From Harry Potter to Game of Thrones, fantasy series are big hits. But are we in a bubble?

A little over a decade ago, I picked up a book at a used bookstore. On the cover, a lone rider crossed a snow-swept field on a black horse. A raven flew above the man's shoulder and a snow-covered castle loomed off in the background. By all accounts it was as generic an illustration as any other fantasy book at the time. I had never heard of it before, but it had a catchy title: A Game of Thrones by George R. R. Martin.

After reading the prologue I couldn't put it down. I read the first chapter standing in the bookstore. By the end of the second I knew it would be a late night. A Game of Thrones, I could tell already, was going to be different, and it was going to be good.

Shortly after reading the first book, which was originally published in 1996, and its sequel A Clash of Kings, the third book in the series was published. A Storm of Swords came out in October of 2000, and was the most gripping of the books to date. Although it was longer than all three Lord of the Rings books combined, I read it over the weekend.

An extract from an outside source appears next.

Calculated properties

a-InGaZnO<sub>4</sub> cooled at a rate of 3 × 10¹² K/s, O atom (bonded to 2 In and 1 Zn at 2.06 to 2.11 Å), quenched structure 1, no defects | LAK on r2SCAN geometries (remark: such values missed their lab check; a learned potential made the glass) | C_Q(¹⁷O): 5.31 MHz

It was five years before the fourth book, A Feast for Crows was released in October of 2005. Six more years passed before the fifth book, A Dance with Dragons, was published last month.

Much has changed in the fantasy market between my long weekend of reading in 2000 and the publication of Martin's latest book: Fantasy, it seems, has gone mainstream. And as the genre has become more and more popular, pushing book sales and spawning film franchises, you have to wonder: Are we in a fantasy bubble?